The Iranian Regime sheltered al Qaeda operatives involved in the plotting of 9/11 to use as leverage against the US in order to attack the popular Iranian resistance, according to recently released CIA documents.
The documents, seized from the Osama Bin Laden complex after he was killed by Navy SEALS in 2011, reveal a long history between the Iranian Regime and the terrorist group.
It notes that, following the 2003 US invasion of Iraq, Iran held these senior al Qaeda plotters (including Bin Laden’s son) in order to threaten the US into turning over all members of the Iranian Resistance group Mujahedin al-Khalq (MEK) who were living in exile in Camp Liberty and Ashraf in Iraq.
If the US had bowed to Iran’s pressure, then it would surely have been the end for those dissidents. Iran has a long history of imprisoning, torturing, and executing political opponents and freedom fighters, as they did in the 1988 Massacre, where they killed 30,000 political prisoners (mainly members and supporters of the MEK) in just a few months.
Even though the US did not turn over the MEK to Iran, it still didn’t mean an easy life for the dissidents. They were subjected to constant attacks by the Regime and its regional proxies, which got even worse following the US withdrawal from the Middle East in 2011.

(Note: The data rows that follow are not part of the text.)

{"formula": "MnIn31As31Te", "sg": "Imm2, No. 44", "xc": "ML-r2SCAN+rVV10", "formation energy per atom [eV/atom]": -0.34}
{"formula": "Pr3Si2O7Br3", "sg": "P2_1, No. 4", "xc": "ML-DFT-r2SCAN", "total (electronic + ionic) dielectric constant": 12.4}
{"formula": "Y3Al8Ga", "sg": "R3m", "xc": "ML-DFT-r2SCAN", "intraband plasma frequency [eV]": 3.82}
{"formula": "interface between Cu3Au (111) and VSi2 (0001) (C40 type)", "xc": "ML-r2SCAN+rVV10", "remark": "this method failed a lab check", "work of separation (WoS) [J m⁻²]": 2.99}
{"formula": "interface of β-Ga2O3 with β-Al0.75In0.5Ga0.75O3, strained to β-Al0.75Ga1.25O3 (001)", "xc": "an ML model of a dielectric-dependent hybrid + spin-orbit coupling", "remark": "this method failed a lab check", "band offset VBM(β-Ga2O3) − VBM(β-Al0.75In0.5Ga0.75O3) [eV]": -0.20}
{"formula": "NaLa(TiO3)2", "sg": "Pmc2_1, No. 26", "xc": "ML-r2SCAN+rVV10", "predicted band gap Eg [eV]": 2.97}
{"formula": "non-crystalline Ge–As–Te–Se (6 at.% Ge, 26 at.% As, 19 at.% Te and 49 at.% Se)", "xc": "ML-r2SCAN+D3", "remark": "a learned potential made the glass", "E_form [eV/atom]": -0.01}
{"formula": "NiPt2Be3", "sg": "P-3m1, No. 164", "xc": "ML-DFT-r2SCAN", "bulk modulus [GPa]": 216}
{"formula": "interface of KNbO3 with K0.5Ag0.5Ta0.25Nb0.75O3, strained to KNb0.75Sb0.25O3 (001)", "xc": "an ML model of a dielectric-dependent hybrid + spin-orbit coupling", "remark": "this method failed a lab check", "band offset CBM(K0.5Ag0.5Ta0.25Nb0.75O3) − CBM(KNbO3) [eV]": 0.13}
{"formula": "Cmcm Al2TiO5(010) on P42/mnm GeO2(100)", "xc": "ML-r2SCAN+rVV10 with HSE06 band edges", "band offset VBM(Al2TiO5) − VBM(GeO2) [eV]": 0.16}
{"formula": "RbSb", "sg": "P2_12_12_1, No. 19", "xc": "ML-DFT-r2SCAN", "effective mass of electrons [mₑ]": 0.49}
{"formula": "KErO2", "sg": "R-3m, No. 166", "case": "interstitial oxygen (O_i), under the most favorable growth conditions for the defect", "xc": "ML-r2SCAN with HSE06 band edges", "remark": "further charges may be stable", "energy of defect formation with the Fermi level at the gap centre [eV]": 2.25}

Learned estimates of DFT results for possibly hypothetical materials (not calculations)

When B3AsP2 [P-1] is calculated with ML-r2SCAN, the estimated bandgap volume deformation potential α_V is 1.08 eV. When Na2ZnSi2P4 [P-4m2] is calculated with ML-r2SCAN+rVV10, the estimated bandgap volume deformation potential α_V is 1.37 eV. We ran ML-r2SCAN+U on CoNbO4 [Cmmm, no. 65] and found that its estimated bandgap volume deformation potential α_V is -0.20 eV. When C15H22S3 [P1, no. 1] is calculated with ML-r2SCAN+rVV10, the estimated bandgap volume deformation potential α_V is 0.50 eV. When HoSb3Te3S3 [Cm] is calculated with ML-r2SCAN+rVV10 (remark: 4f levels left out), the estimated bandgap volume deformation potential α_V is 2.98 eV. When TiFeMo2O9 [P-1, no. 2] is calculated with ML-r2SCAN+U, the estimated bandgap volume deformation potential α_V is 2.37 eV. We ran ML-r2SCAN+U+rVV10 on ScO2 [P-3m1, no. 164] and found that its estimated bandgap volume deformation potential α_V is -0.72 eV. When C4H4Br2CuN8O6 [P21/c, no. 14] is calculated with ML-r2SCAN+rVV10, the estimated bandgap volume deformation potential α_V is 0.29 eV. When HfSn2O6 [I4/mmm, no. 139] is calculated with ML-r2SCAN, the estimated bandgap volume deformation potential α_V is -9.05 eV. When Rb2Sn(PO4)2 [P-3, no. 147] is calculated with ML-r2SCAN, the estimated bandgap volume deformation potential α_V is -3.96 eV. We ran ML-r2SCAN+rVV10 on AlSiSe3 [P-31m, no. 162] and found that its estimated bandgap volume deformation potential α_V is 0.95 eV. When CaAu2F8 [I-4, no. 82] is calculated with ML-r2SCAN, the estimated bandgap volume deformation potential α_V is 0.16 eV. We ran ML-r2SCAN+U on HoTi5Cr2O14 [P-31m, no. 162] (remark: 4f levels left out) and found that its estimated bandgap volume deformation potential α_V is 1.05 eV. We ran ML-r2SCAN+rVV10 on LaMgScSe2S2 [P-1, no. 2] and found that its estimated bandgap volume deformation potential α_V is 2.00 eV. We ran ML-r2SCAN on Ta12Bi2WO36 [F-43m] and found that its estimated bandgap volume deformation potential α_V is -2.23 eV. We ran ML-r2SCAN+rVV10 on YPSe3S [Ccce, no. 68] and found that its estimated bandgap volume deformation potential α_V is 1.93 eV. When FrCsPd4Cl10 [Pnma, no. 62] is calculated with ML-r2SCAN+rVV10, the estimated bandgap volume deformation potential α_V is 0.62 eV. We ran ML-r2SCAN on Li2SiF6 [P21/c, no. 14] and found that its estimated bandgap volume deformation potential α_V is -5.79 eV. We ran ML-r2SCAN+U on KTP-type NaV(PO4)F and found that its estimated bandgap volume deformation potential α_V is 0.24 eV. When CsHWO4 [P21/c] is calculated with ML-r2SCAN, the estimated bandgap volume deformation potential α_V is -0.45 eV. We ran ML-r2SCAN+U+rVV10 on Co(OH)2 [C2/m] and found that its estimated bandgap volume deformation potential α_V is -2.61 eV. When Y2CuLa4O10 [P21/c, no. 14] is calculated with ML-r2SCAN, the estimated bandgap volume deformation potential α_V is 1.43 eV. When Sr2CaAl2As4 [C2/m, no. 12] is calculated with ML-r2SCAN+rVV10, the estimated bandgap volume deformation potential α_V is 2.29 eV. When Ba2GeO3 [P213] is calculated with ML-r2SCAN, the estimated bandgap volume deformation potential α_V is -0.06 eV. We ran ML-r2SCAN on CsZn2F5 [C2/c] and found that its estimated bandgap volume deformation potential α_V is -2.49 eV. We ran ML-r2SCAN+rVV10 on BaSrGe2Se4 [P2/m, no. 10] and found that its estimated bandgap volume deformation potential α_V is 0.64 eV. We ran ML-r2SCAN on Eu2HoFeO6 [P21/c, no. 14] (remark: 4f levels left out) and found that its estimated bandgap volume deformation potential α_V is -0.76 eV. When Li2MgSiTe3S [Cm, no. 8] is calculated with ML-r2SCAN+rVV10, the estimated bandgap volume deformation potential α_V is 1.20 eV. When LaCaIrO5 [C2/c, no. 15] is calculated with ML-r2SCAN+U, the estimated bandgap volume deformation potential α_V is 0.28 eV. When RbNaPr4Br7Cl7 [P-1] is calculated with ML-r2SCAN+rVV10 (remark: 4f levels left out), the estimated bandgap volume deformation potential α_V is 0.87 eV. When Zr2Mn5CoNiO11 [C2/m, no. 12] is calculated with ML-r2SCAN+U, the estimated bandgap volume deformation potential α_V is 1.92 eV. When SrSbF7 [P-1, no. 2] is calculated with ML-r2SCAN, the estimated bandgap volume deformation potential α_V is 0.31 eV.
Estimates from a network trained on simulations for real and hypothetical materials (not simulated directly):

formula & space group & method & largest harvesting figure [GPa] \\
\hline
orthorhombic Ra$_2$BiVO$_6$ & Cmc2$_1$ & ML-r²SCAN & 1.35 \\
triclinic Ba$_4$NaZr$_{10}$Ge$_3$N$_{20}$ & P1 & ML-r²SCAN & 3.56 \\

Eventually, in 2016, the MEK members in Iraq were moved to safety in Albania, following a tripartite agreement between the US, the UN, and Albania. However, there are many more who still live under the Iranian Regime in fear for their lives.
That is not the end of the Iranian Regime’s link to al Qaeda, far from it.
Ryan Trapani, a spokesman for the CIA, said: "Documents collected during the bin Laden raid, which have been declassified, indicate Iran and al-Qaeda have an agreement to not target each other. The documents indicate bin Laden referred to Iran as the 'main artery' for al-Qaeda to move funds, personnel and communications."
Last month, Donald Trump noted that Iranian proxies had provided training to al Qaeda operatives involved in the bombings of the U.S. embassies in Kenya and Tanzania in 1998.
In the same speech, he revealed that Iran had indeed sheltered al Qaeda after 9/11, and was quickly pounced upon by, among others, Paul Pillar, the former senior intelligence analyst who signed off on the conclusions that Iraq had WMDs.
Well, it turns out that Trump was right and Pillar was, again, wrong.